Is this a strong relationship (statistically speaking)? There are a lot of choices in the "Statistics" dialog box, but here we will just look at the gamma statistic (your instructor will probably have you look at other statistics, but gamma is almost always appropriate; see Figure 8-5). Yes it is significant.
Figure 8-5
Can you have confidence that race is the causal factor here? While it may indeed be true that race is explanatory, you won't really have confidence in this conclusion until you have failed to account for this variation in any other way. To do this, we will need to do some elaboration analysis by running crosstabs of (i.e., "controlling for") other independent variables to see if something else might account for this variation among respondents.

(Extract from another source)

Crystal; System; Functional; Cyclic adsorption capacity [mmol/g]; Desorption percentage [%]
SiO2 of zeolite framework type ATO at a temperature of 330 K and a pressure of 4 bar; 20% Xe in Kr, desorption at 0.02 bar; PBE-D4; 0.292; 24.3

Recall that your original crosstabs procedure produces one contingency table, with as many rows as there are categories (or values) of the dependent variable, and as many columns as there are categories of the independent variable. When you start using control (sometimes called test) variables, you will get as many separate tables as there are categories of the control variable. For instance, if you want to control for levels of education, and simply used EDUC as the control variable, you end up with 20 separate tables. This is NOT a good idea. Try doing this to see what we mean. Notice how difficult it is to compare across this many tables. So before you do any further analysis, recode your variables into the smallest number of categories that are still logically useful. Review Chapter 3 if you have forgotten how to do this.
In the next example EDUC was recoded as EDUC2 into two categories, those with high school or less (0 12 years), and those with more then high school (13+ years). After you have done these recodes, let's see what happens when we do crosstabs again. This time we will control for our recoded education variable. To do the appropriate crosstabs, go to the Analyze, Descriptive Statistics, Crosstabs menu. Enter TRUSTR into the Row box and RACER into the Column box. Now you are ready for the next step, the addition of a control variable. Choose EDUC2 from your variables list and enter it into the empty box at the bottom of the Crosstabs screen. Figure 8-6 shows you what the Crosstabs dialog box will look like.
Figure 8-6
The SPSS output for this procedure is shown in Figure 8-7.
Figure 8-7
Figure 8-4 shows the original, or zero order contingency table of the relationship between trust and race.